When I came to Bogota three and a half months ago, I was so fearful. After hearing all the stories, and warnings, and ‘No Dar Papaya’. During what was happening in Colombia at that time politically.
My first hostel was located in La Candelaria, a beautiful district in the historical centre yet not the safest. I literally walked around the block only. So not like me. I walked around Lisbon in the late evening hours, stopping for wine and then walking back home. I walked around the towns I have never been to before, got lost, found my way, discovered places and never worried. I used to live in South Croydon and went dancing salsa in Brixton!
Don’t get me wrong. I’m not stupid. I am still careful. Yet, I am kind of fearless at the same time. In Europe.
It all changed when I landed in Bogota back in May and checked in to my hostel in La Candelaria. I walked maybe three streets away from the hostel, max.

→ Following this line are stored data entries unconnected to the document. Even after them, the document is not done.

Relaxed surfaces of BaRu6O12 (P4/n)

Miller indices refer to the conventional cell with roughly a = 10.0 Å, c = 9.5 Å. A slab's termination, or an adsorbate's site, needn't be the most stable one. Unless it was free, the lattice is the bulk crystal's, which may come from another functional.

A (100) slab (4 Ba, 48 O and 24 Ru atoms, net moment 10.5 μB), relaxed in r2SCAN with the first 35 atoms held:
76
Lattice="9.4522 0 0 0 9.8833 0 0 0 25.2412" pbc="T T F"
O 0.787 1.023 10.908
O 3.929 0.98 10.882
O 7.102 0.983 10.88
Ru 3.942 8.843 11.161
Ru 0.783 8.887 11.177
Ru 7.087 8.858 11.178
O 3.939 6.943 11.287
O 7.086 6.949 11.266
O 0.791 6.97 11.252
O 0.787 4.405 11.394
O 3.929 4.43 11.351
O 7.102 4.433 11.354
Ru 2.365 5.749 11.396
Ru 5.51 5.732 11.411
Ru 8.669 5.748 11.367
O 2.366 8.988 12.378
O 5.513 8.967 12.372
O 8.661 9.002 12.4
Ba 2.784 2.471 12.842
Ba 8.267 2.471 12.842
O 2.366 5.837 13.305
O 8.661 5.823 13.284
O 5.513 5.858 13.311
O 0.787 0.537 14.29
O 3.929 0.511 14.332
O 7.102 0.509 14.33
Ru 2.365 9.076 14.287
Ru 5.51 9.093 14.272
Ru 8.669 9.077 14.317
O 0.791 7.855 14.431
O 3.939 7.882 14.396
O 7.086 7.876 14.417
Ru 0.783 5.938 14.506
Ru 3.942 5.982 14.522
Ru 7.087 5.967 14.505
O 0.791 0.691 8.331
O 7.073 0.747 8.359
O 3.937 0.879 8.386
Ba 6.778 7.442 8.426
Ba 1.087 7.466 8.418
O 8.662 5.574 9.208
O 2.362 5.47 9.306
O 5.492 5.472 9.317
O 2.33 2.944 9.409
O 8.65 2.912 9.399
O 5.511 2.954 9.392
Ru 3.925 4.128 9.434
Ru 7.083 4.124 9.431
Ru 2.35 1.008 9.473
Ru 5.511 1.023 9.488
Ru 8.671 0.962 9.476
Ru 0.759 4.128 9.474
O 8.661 8.784 9.815
O 2.39 8.878 9.874
O 5.488 8.884 9.871
O 0.789 3.907 14.781
O 3.923 3.944 14.822
O 7.107 3.94 14.815
O 2.36 5.89 15.757
O 5.516 5.885 15.754
O 8.664 5.886 15.753
Ru 0.786 0.831 16.215
Ru 7.097 0.829 16.246
Ru 2.364 3.965 16.24
Ru 5.519 3.951 16.221
Ru 8.668 3.963 16.231
O 2.399 9.472 16.224
O 5.491 9.468 16.221
Ru 3.947 0.823 16.295
O 8.667 2.015 16.312
O 8.671 9.456 16.296
O 2.352 2.006 16.35
O 5.535 2 16.364
O 3.944 4.046 17.313
O 0.791 4.065 17.313
O 7.088 4.058 17.305

A (100) slab with H added as an adsorbate (4 Ba, 1 H, 48 O and 24 Ru atoms, net moment 10.1 μB), relaxed in r2SCAN with the first 38 atoms held:
77
Lattice="9.4522 0 0 0 9.8833 0 0 0 25.2412" pbc="T T F"
O 0.791 0.691 7.081
O 7.073 0.747 7.109
O 3.937 0.879 7.136
Ba 6.778 7.442 7.176
Ba 1.087 7.466 7.168
O 8.662 5.574 7.958
O 8.65 2.912 8.149
O 5.511 2.954 8.142
O 2.362 5.47 8.056
O 5.492 5.472 8.067
Ru 2.35 1.008 8.223
Ru 5.511 1.023 8.238
Ru 8.671 0.962 8.226
O 2.33 2.944 8.159
Ru 0.759 4.128 8.224
Ru 3.925 4.128 8.184
Ru 7.083 4.124 8.181
O 8.661 8.784 8.565
O 2.39 8.878 8.624
O 5.488 8.884 8.621
O 3.929 0.98 9.632
O 7.102 0.983 9.63
O 0.787 1.023 9.658
Ru 3.942 8.843 9.911
Ru 0.783 8.887 9.927
Ru 7.087 8.858 9.928
O 3.939 6.943 10.037
O 7.086 6.949 10.016
O 0.791 6.97 10.002
O 0.787 4.405 10.144
O 3.929 4.43 10.101
O 7.102 4.433 10.104
Ru 2.365 5.749 10.146
Ru 8.669 5.748 10.117
Ru 5.51 5.732 10.161
O 2.366 8.988 11.128
O 5.513 8.967 11.122
O 8.661 9.002 11.15
Ba 2.809 2.454 11.623
Ba 8.292 2.472 11.557
O 2.368 5.821 12.049
O 8.661 5.818 12.03
O 5.515 5.847 12.054
O 0.794 0.6 12.975
O 7.084 0.552 13.027
Ru 5.518 9.06 13.043
O 3.933 0.515 13.107
O 3.936 7.864 13.136
Ru 2.35 9.053 13.06
Ru 8.669 9.079 13.083
O 0.78 7.859 13.162
O 7.095 7.875 13.16
Ru 0.782 5.95 13.261
Ru 3.943 5.959 13.276
Ru 7.093 5.972 13.263
O 0.784 3.911 13.542
O 3.933 3.938 13.599
O 7.112 3.936 13.57
O 2.372 5.898 14.522
O 5.507 5.892 14.522
O 8.666 5.881 14.509
Ru 0.786 0.82 14.91
Ru 2.308 3.965 14.928
Ru 5.572 3.951 14.917
Ru 7.092 0.818 14.951
Ru 8.666 3.95 15
O 8.668 9.448 15.049
O 2.408 9.468 14.988
O 5.474 9.46 14.982
Ru 3.946 0.835 15.061
O 2.338 2.024 15.083
O 5.547 2.016 15.105
O 8.667 2.001 15.056
O 0.758 4.105 16.064
O 7.118 4.099 16.06
O 3.942 4.08 16.18
H 3.95 4.852 16.758

A (100) slab (4 Ba, 48 O and 24 Ru atoms, net moment 10.6 μB), relaxed in r2SCAN with the first 38 atoms held:
76
Lattice="9.4522 0 0 0 9.8833 0 0 0 25.2412" pbc="T T F"
O 0.791 0.691 7.081
O 7.073 0.747 7.109
O 3.937 0.879 7.136
Ba 6.778 7.442 7.176
Ba 1.087 7.466 7.168
O 8.662 5.574 7.958
O 8.65 2.912 8.149
O 5.511 2.954 8.142
O 2.362 5.47 8.056
O 5.492 5.472 8.067
Ru 2.35 1.008 8.223
Ru 5.511 1.023 8.238
Ru 8.671 0.962 8.226
O 2.33 2.944 8.159
Ru 0.759 4.128 8.224
Ru 3.925 4.128 8.184
Ru 7.083 4.124 8.181
O 8.661 8.784 8.565
O 2.39 8.878 8.624
O 5.488 8.884 8.621
O 3.929 0.98 9.632
O 7.102 0.983 9.63
O 0.787 1.023 9.658
Ru 3.942 8.843 9.911
Ru 0.783 8.887 9.927
Ru 7.087 8.858 9.928
O 3.939 6.943 10.037
O 7.086 6.949 10.016
O 0.791 6.97 10.002
O 0.787 4.405 10.144
O 3.929 4.43 10.101
O 7.102 4.433 10.104
Ru 2.365 5.749 10.146
Ru 8.669 5.748 10.117
Ru 5.51 5.732 10.161
O 2.366 8.988 11.128
O 5.513 8.967 11.122
O 8.661 9.002 11.15
Ba 2.79 2.457 11.629
Ba 8.279 2.496 11.597
O 2.372 5.821 12.046
O 8.66 5.813 12.028
O 5.512 5.846 12.052
O 0.796 0.602 12.978
O 7.079 0.553 13.03
Ru 5.517 9.061 13.044
O 3.93 0.517 13.107
O 3.934 7.866 13.143
Ru 2.347 9.052 13.061
Ru 8.667 9.083 13.081
O 0.778 7.86 13.159
O 7.093 7.878 13.157
Ru 0.785 5.946 13.26
Ru 3.942 5.963 13.279
Ru 7.09 5.972 13.265
O 0.79 3.92 13.548
O 3.925 3.936 13.589
O 7.107 3.95 13.582
O 2.36 5.896 14.513
O 5.516 5.889 14.511
O 8.666 5.896 14.512
Ru 0.783 0.834 14.912
Ru 7.091 0.833 14.951
O 8.664 2.025 15.042
Ru 2.361 3.97 15
Ru 5.52 3.955 14.982
Ru 8.667 3.974 14.993
O 2.395 9.471 14.984
O 5.485 9.464 14.978
O 8.667 9.466 15.043
Ru 3.943 0.828 15.057
O 2.346 2.011 15.095
O 5.533 2.003 15.116
O 3.942 4.047 16.072
O 0.788 4.073 16.074
O 7.091 4.065 16.067

A (100) slab with CO added as an adsorbate (4 Ba, 1 C, 49 O and 24 Ru atoms, net moment 10.6 μB), relaxed in r2SCAN with the first 38 atoms held:
78
Lattice="9.4522 0 0 0 9.8833 0 0 0 25.2412" pbc="T T F"
O 0.791 0.691 7.081
O 7.073 0.747 7.109
O 3.937 0.879 7.136
Ba 6.778 7.442 7.176
Ba 1.087 7.466 7.168
O 8.662 5.574 7.958
O 8.65 2.912 8.149
O 5.511 2.954 8.142
O 2.362 5.47 8.056
O 5.492 5.472 8.067
Ru 2.35 1.008 8.223
Ru 5.511 1.023 8.238
Ru 8.671 0.962 8.226
O 2.33 2.944 8.159
Ru 0.759 4.128 8.224
Ru 3.925 4.128 8.184
Ru 7.083 4.124 8.181
O 8.661 8.784 8.565
O 2.39 8.878 8.624
O 5.488 8.884 8.621
O 3.929 0.98 9.632
O 7.102 0.983 9.63
O 0.787 1.023 9.658
Ru 3.942 8.843 9.911
Ru 0.783 8.887 9.927
Ru 7.087 8.858 9.928
O 3.939 6.943 10.037
O 7.086 6.949 10.016
O 0.791 6.97 10.002
O 0.787 4.405 10.144
O 3.929 4.43 10.101
O 7.102 4.433 10.104
Ru 2.365 5.749 10.146
Ru 8.669 5.748 10.117
Ru 5.51 5.732 10.161
O 2.366 8.988 11.128
O 5.513 8.967 11.122
O 8.661 9.002 11.15
Ba 8.309 2.509 11.584
Ba 2.84 2.419 11.658
O 2.371 5.834 12.046
O 8.66 5.824 12.028
O 5.512 5.855 12.052
O 0.793 0.608 12.941
O 7.08 0.56 12.995
Ru 5.502 9.09 13.05
O 3.93 0.517 13.088
Ru 2.359 9.082 13.069
Ru 8.667 9.089 13.076
O 0.779 7.871 13.166
O 3.934 7.885 13.152
O 7.09 7.889 13.164
Ru 0.787 5.96 13.26
Ru 3.942 5.976 13.277
Ru 7.088 5.985 13.265
O 0.79 3.931 13.54
O 3.931 3.955 13.58
O 7.111 3.959 13.572
O 2.36 5.898 14.516
O 5.517 5.892 14.516
O 8.668 5.903 14.512
Ru 0.787 0.844 14.863
Ru 7.083 0.848 14.904
O 8.664 2.034 14.993
Ru 2.362 3.968 14.987
Ru 5.522 3.954 14.969
Ru 8.669 3.983 14.984
O 2.386 9.433 14.997
O 5.493 9.429 14.989
O 8.664 9.496 15.038
O 2.334 2.019 15.068
O 5.545 2.017 15.101
Ru 3.942 0.759 15.23
O 3.942 4.034 16.059
O 0.784 4.074 16.064
O 7.101 4.068 16.057
C 3.938 0.855 17.08
O 3.933 0.912 18.222

A (100) slab with CO added as an adsorbate (4 Ba, 1 C, 49 O and 24 Ru atoms, net moment 12.1 μB), relaxed in r2SCAN with the first 38 atoms held:
78
Lattice="9.4522 0 0 0 9.8833 0 0 0 25.2412" pbc="T T F"
O 3.944 4.046 6.678
O 0.791 4.065 6.678
O 7.088 4.058 6.686
O 2.352 2.006 7.641
O 5.535 2 7.628
Ru 3.947 0.823 7.696
Ru 7.097 0.829 7.745
O 8.667 2.015 7.68
O 8.671 9.456 7.695
Ru 0.786 0.831 7.776
Ru 2.364 3.965 7.751
Ru 5.519 3.951 7.771
Ru 8.668 3.963 7.76
O 2.399 9.472 7.768
O 5.491 9.468 7.771
O 2.36 5.89 8.235
O 5.516 5.885 8.237
O 8.664 5.886 8.238
O 0.789 3.907 9.21
O 3.923 3.944 9.169
O 7.107 3.94 9.176
Ru 0.783 5.938 9.485
Ru 3.942 5.982 9.469
Ru 7.087 5.967 9.486
O 0.791 7.855 9.56
O 3.939 7.882 9.595
O 7.086 7.876 9.574
O 0.787 0.537 9.702
O 3.929 0.511 9.659
O 7.102 0.509 9.662
Ru 2.365 9.076 9.704
Ru 5.51 9.093 9.719
Ru 8.669 9.077 9.675
O 2.366 5.837 10.686
O 8.661 5.823 10.708
O 5.513 5.858 10.68
Ba 2.784 2.471 11.15
Ba 8.267 2.471 11.15
O 2.376 9.002 11.608
O 5.527 8.982 11.613
O 8.677 8.997 11.593
O 0.792 4.337 12.422
O 3.998 4.369 12.436
Ru 5.527 5.72 12.596
Ru 8.698 5.73 12.643
O 7.132 4.438 12.718
Ru 2.392 5.669 12.678
O 3.952 6.933 12.723
O 0.831 6.954 12.783
O 7.1 6.973 12.761
Ru 0.799 8.926 12.787
Ru 3.958 8.865 12.797
Ru 7.103 8.922 12.786
O 0.768 1.045 13.096
O 3.947 1.002 13.125
O 7.126 1.03 13.153
O 2.407 8.903 14.1
O 5.512 8.938 14.103
O 8.666 8.844 14.172
Ru 0.796 4.182 14.342
O 2.357 2.961 14.446
Ru 3.941 4.196 14.356
Ru 2.369 1.023 14.491
Ru 5.512 1.075 14.525
Ru 8.688 1.019 14.554
O 5.454 3.018 14.64
O 8.74 2.976 14.643
O 5.512 5.538 14.63
O 8.707 5.596 14.723
O 2.386 5.477 14.785
Ru 7.102 4.222 14.868
O 3.937 0.904 15.602
Ba 1.095 7.536 15.588
Ba 6.775 7.477 15.587
O 0.812 0.735 15.653
O 7.083 0.871 15.651
C 7.095 4.248 16.668
O 7.116 4.427 17.825

A (100) slab (4 Ba, 48 O and 24 Ru atoms, net moment 12.2 μB), relaxed in r2SCAN with the first 38 atoms held:
76
Lattice="9.4522 0 0 0 9.8833 0 0 0 25.2412" pbc="T T F"
O 3.944 4.046 6.678
O 0.791 4.065 6.678
O 7.088 4.058 6.686
O 2.352 2.006 7.641
O 5.535 2 7.628
Ru 3.947 0.823 7.696
Ru 7.097 0.829 7.745
O 8.667 2.015 7.68
O 8.671 9.456 7.695
Ru 0.786 0.831 7.776
Ru 2.364 3.965 7.751
Ru 5.519 3.951 7.771
Ru 8.668 3.963 7.76
O 2.399 9.472 7.768
O 5.491 9.468 7.771
O 2.36 5.89 8.235
O 5.516 5.885 8.237
O 8.664 5.886 8.238
O 0.789 3.907 9.21
O 3.923 3.944 9.169
O 7.107 3.94 9.176
Ru 0.783 5.938 9.485
Ru 3.942 5.982 9.469
Ru 7.087 5.967 9.486
O 0.791 7.855 9.56
O 3.939 7.882 9.595
O 7.086 7.876 9.574
O 0.787 0.537 9.702
O 3.929 0.511 9.659
O 7.102 0.509 9.662
Ru 2.365 9.076 9.704
Ru 5.51 9.093 9.719
Ru 8.669 9.077 9.675
O 2.366 5.837 10.686
O 8.661 5.823 10.708
O 5.513 5.858 10.68
Ba 2.784 2.471 11.15
Ba 8.267 2.471 11.15
O 2.369 9.004 11.603
O 5.523 8.986 11.609
O 8.665 8.997 11.589
O 0.782 4.36 12.445
O 3.963 4.391 12.462
O 7.078 4.417 12.492
Ru 5.506 5.721 12.644
Ru 2.373 5.706 12.662
Ru 8.67 5.714 12.695
O 3.934 6.959 12.725
O 0.805 6.971 12.791
O 7.086 6.973 12.797
Ru 0.791 8.944 12.773
Ru 3.947 8.891 12.788
Ru 7.094 8.933 12.775
O 3.944 1.034 13.108
O 7.118 1.045 13.118
O 0.773 1.069 13.075
O 2.4 8.971 14.091
O 5.49 8.985 14.096
O 8.669 8.887 14.161
Ru 0.795 4.256 14.373
Ru 3.95 4.272 14.395
Ru 7.11 4.266 14.424
Ru 2.365 1.097 14.481
Ru 5.521 1.123 14.482
Ru 8.682 1.059 14.511
O 2.361 3.042 14.473
O 8.682 3.022 14.509
O 5.54 3.069 14.532
O 5.504 5.601 14.739
O 2.379 5.574 14.766
O 8.688 5.641 14.846
O 0.801 0.821 15.642
O 7.089 0.881 15.626
O 3.948 1.009 15.579
Ba 1.097 7.604 15.57
Ba 6.786 7.594 15.564
Relaxed structures: AlAs0.5625Sb0.4375/In0.375Al0.625As on In0.375Al0.625As(110)

Each layer is strained to the substrate's lattice, and an alloy is one quasirandom cell.

Bulk AlAs0.5625Sb0.4375, strained in its (110) plane (16 Al, 9 As and 7 Sb atoms), relaxed in r2SCAN+rVV10:
32
Lattice="8.235 0 0 0 11.646 0 0 0 8.3772" pbc="T T T"
Al 4.01 0.097 1.073
As 2.074 4.328 1.093
As 6.159 4.338 1.109
Al 0.008 5.693 1.145
As 2.086 10.215 1.122
Sb 6.16 10.212 1.105
Al 0.117 0.01 1.166
Al 4.109 5.715 1.162
Al 6.17 2.823 3.036
Al 2.075 8.653 3.036
As 0.036 1.524 3.094
As 4.085 1.508 3.108
Al 2.07 2.925 3.129
As 0.04 7.21 3.1
As 4.08 7.214 3.099
Al 6.164 8.536 3.13
Al 0.003 0.128 5.105
Al 0.123 5.798 5.127
Al 4.001 5.821 5.112
Al 4.107 0.21 5.222
As 2.078 4.317 5.183
Sb 6.165 4.332 5.199
Sb 2.078 10.204 5.189
Sb 6.152 10.212 5.166
Al 2.145 3.043 7.335
Al 6.18 8.746 7.325
Sb 0.024 1.497 7.362
As 4.073 1.508 7.372
Sb 0.043 7.206 7.359
Sb 4.078 7.209 7.359
Al 6.07 2.946 7.457
Al 2.059 8.864 7.46

Bulk In0.375Al0.625As, strained in its (110) plane (In0.375Al0.625As), relaxed in r2SCAN+rVV10:
{"group": "Pm", "cell": {"a": 8.235, "b": 8.219, "c": 11.646, "beta": 90.0}, "sites": [["Al", "1a", 0.5037, 0, 0.9956], ["Al", "1a", 0.5042, 0, 0.5043], ["Al", "1a", 0.9965, 0, 0.9961], ["Al", "1b", 0.5036, 0.5, 0.9952], ["Al", "2c", 0.2542, 0.2462, 0.7547], ["Al", "2c", 0.7459, 0.2463, 0.2454], ["Al", "2c", 0.7466, 0.2462, 0.754], ["As", "1a", 0.2503, 0, 0.8791], ["As", "1a", 0.2624, 0, 0.3851], ["As", "1a", 0.7359, 0, 0.3695], ["As", "1a", 0.7501, 0, 0.8751], ["As", "1b", 0.2495, 0.5, 0.3752], ["As", "1b", 0.2631, 0.5, 0.8698], ["As", "1b", 0.7366, 0.5, 0.8656], ["As", "1b", 0.7494, 0.5, 0.3597], ["As", "2c", 0.5018, 0.2367, 0.6329], ["As", "2c", 0.5123, 0.2499, 0.1132], ["As", "2c", 0.9882, 0.2367, 0.1228], ["As", "2c", 0.9991, 0.25, 0.6426], ["In", "1a", 0.9945, 0, 0.5043], ["In", "1b", 0.5051, 0.5, 0.5045], ["In", "1b", 0.9941, 0.5, 0.5044], ["In", "1b", 0.9965, 0.5, 0.9955], ["In", "2c", 0.2542, 0.2455, 0.245]]}

A superlattice of the two layers (52 Al, 50 As, 12 In and 14 Sb atoms), relaxed in r2SCAN:
128
Lattice="8.235 0 0 0 11.646 0 0 0 33.1932" pbc="T T T"
Al 0.091 0.046 1.038
As 6.178 4.386 0.96
Al 4.13 5.818 1.014
As 2.063 10.203 0.999
Al 4.03 0.039 1.09
Al 8.223 5.829 1.067
Sb 6.176 10.177 1.063
As 2.058 4.475 1.151
Al 6.174 2.885 2.928
As 0.041 1.565 2.978
As 4.083 1.557 3.047
As 4.083 7.25 3.015
Al 2.066 8.695 2.964
Al 2.066 2.99 3.107
As 0.035 7.249 3.083
Al 6.169 8.563 3.121
Al 0.006 0.179 5.002
Al 4.003 5.853 5.028
Sb 6.164 4.359 5.123
Al 0.126 5.82 5.083
Sb 2.083 10.254 5.115
Sb 6.151 10.272 5.125
Al 4.108 0.27 5.168
As 2.083 4.349 5.166
Sb 0.025 1.526 7.277
As 4.077 1.543 7.327
Al 2.147 3.071 7.3
Sb 0.043 7.254 7.296
Sb 4.082 7.255 7.271
Al 6.182 8.797 7.283
Al 6.074 2.977 7.393
Al 2.062 8.91 7.393
Al 4.015 0.13 9.401
As 2.075 4.376 9.409
As 6.161 4.375 9.422
Al 0.006 5.735 9.449
Al 4.114 5.758 9.449
As 2.088 10.249 9.444
Al 0.117 0.044 9.461
Sb 6.162 10.241 9.459
As 0.039 1.569 11.378
As 4.085 1.555 11.425
Al 6.171 2.868 11.363
Al 2.072 2.971 11.436
As 0.04 7.236 11.407
As 4.081 7.244 11.394
Al 2.075 8.684 11.365
Al 6.166 8.561 11.489
Al 0.004 0.15 13.365
Al 0.116 5.828 13.43
Al 4.009 5.846 13.397
Al 4.115 0.234 13.52
As 2.082 4.349 13.496
Sb 2.081 10.238 13.521
Sb 6.156 10.249 13.525
Sb 6.162 4.355 13.555
Sb 0.013 1.525 15.602
Al 2.175 3.001 15.601
Sb 0.016 7.341 15.585
Sb 4.106 7.299 15.593
As 4.095 1.454 15.705
Al 6.054 2.927 15.805
Al 2.08 8.905 15.816
Al 6.16 8.874 15.761
As 2.081 4.241 17.693
Al 4.125 0.006 17.783
In 8.211 5.749 17.835
As 6.048 10.127 17.846
As 6.153 4.147 17.933
In 4.138 5.796 17.919
As 2.181 10.16 17.912
In 8.22 11.585 17.881
As 8.229 7.444 19.841
As 4.222 1.278 19.9
In 2.095 2.797 19.856
Al 2.093 8.755 19.946
Al 6.144 8.758 19.899
Al 6.137 2.809 19.983
As 4.128 7.346 20.029
As 8.135 1.4 20.051
As 2.155 4.449 21.877
In 8.188 5.853 21.928
As 6.179 10.141 21.943
Al 4.146 11.541 21.946
As 6.059 4.281 21.977
Al 4.145 5.842 21.966
As 2.055 10.193 21.971
Al 8.205 11.557 21.978
As 8.137 1.394 23.917
In 2.09 2.828 23.921
As 4.125 7.324 23.92
As 4.214 1.284 23.992
Al 6.142 2.822 23.984
As 8.228 7.435 24.008
Al 2.089 8.745 23.989
Al 6.147 8.732 23.965
As 2.054 4.315 26.047
As 6.064 10.045 26.038
As 6.17 4.148 26.067
In 4.153 5.831 26.087
In 8.189 5.83 26.074
As 2.165 10.093 26.064
Al 4.144 11.553 26.051
In 8.206 11.557 26.082
As 4.222 1.262 28.119
In 2.094 2.795 28.147
Al 6.14 2.81 28.141
As 8.225 7.45 28.131
Al 2.092 8.754 28.146
Al 6.146 8.753 28.121
As 4.132 7.338 28.246
As 8.132 1.38 28.257
As 6.062 4.271 30.14
As 2.16 4.441 30.157
Al 4.143 5.835 30.192
In 8.196 5.829 30.184
As 6.178 10.138 30.152
As 2.059 10.192 30.173
Al 4.146 11.56 30.193
Al 8.206 11.566 30.219
Al 6.164 8.658 32.119
As 4.202 1.36 32.208
As 8.15 1.399 32.189
In 2.074 2.894 32.241
Al 6.157 2.871 32.182
As 4.107 7.269 32.198
Al 2.075 8.741 32.186
As 0.014 7.347 32.319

I went to see the Plaza de Bolivar but didn’t even take any photos, scared someone is going to snatch my phone out of my hand.
Luckily I took a city bike tour, and this was fun. I have learnt a bit about the city and ventured a bit further out. Yay!
Of course, things had changed after I left Bogota and arrived at the coast, yet still. During my first week in Santa Marta, I was still pretty wary. I would not be taking pictures when I’m alone, and until I arrived in Palomino, I would never walk around the town alone after dark. Mind you, in Colombia, that is after 7, lol.
I’m back in Bogota now. After three and half months of the most incredible journey around this remarkable country.
My last stop is in Chapinero, and I really love this part of the city. Probably my favourite.
I feel like a different person arrived here a few days ago. I feel at home. I walk around softly, confidently; before I say something, people often think I’m actually Colombian. Funny.
Today I went hiking up the Monserate. It is probably the most famous spot in Bogota, and most people go up by cable car or funicular. It’s not a long hike, but ascending at the elevation of 3000m is a bit of a challenge.
It was a great hike, so much so that I will probably write a little post about it. Once at the top, I went browsing around the restaurants, refused lunch like million times, had a laugh with waiters promising sea view and boys in a bikini if I ate in their restaurant and eventually stopped for a tinto (black coffee) and arepa de choclo (surprisingly nice sweet arepa with cheese). After taking the Funiculum down, I decided to walk to see the exposition in Museo de Bogota.
I walked. I checked google maps once in a while, which was unimaginable three months ago. Still, I looked around for any suspicious situations before I took my phone out, but I just felt okay.
Suddenly I found myself back where it all started – in La Candelaria. As I walked around, I recognised the streets and graffiti and hostels and restaurants. Yet, I felt so differently.
Did I tell you already how much I love Colombia? I’m sure I did. I didn’t love it back in May. Yet. I took photographs of the same places I photographed three months ago. But those photographs were taken with different eyes, without fear. And with a much-expanded heart.
The funny thing is that I went to Museo de Bogota to see the collection of photographs of old, historical Bogota. But came upon a new exhibition called ‘Adentro.’
It is a heartwarming and sometimes sad exhibition portraying the simple lives of people who moved to Bogota and lived in different conditions, as shown through photographs and personal stories.
I went to discover the past, and what I discovered is a present.
I left the museum even more in love with this place. There is something about this country that really touches your heart. At least it touched mine.
And as I looked at those photographs and read the people’s stories, some very sad and some very hopeful, I felt tears coming to my eyes.
Every country is the same. Different, but the same. People living in this country are like everyone else. We are all the same. Underneath. With the same hopes and dreams, same fears. Same anger and insecurities. Same relationship problem. Some are poor, some have money. Some are artists and some are office workers. This country is no different from any other country I have visited or will visit in the future. Travelling makes you really touch it. The human. The truth.
Don’t believe what they say. Go see!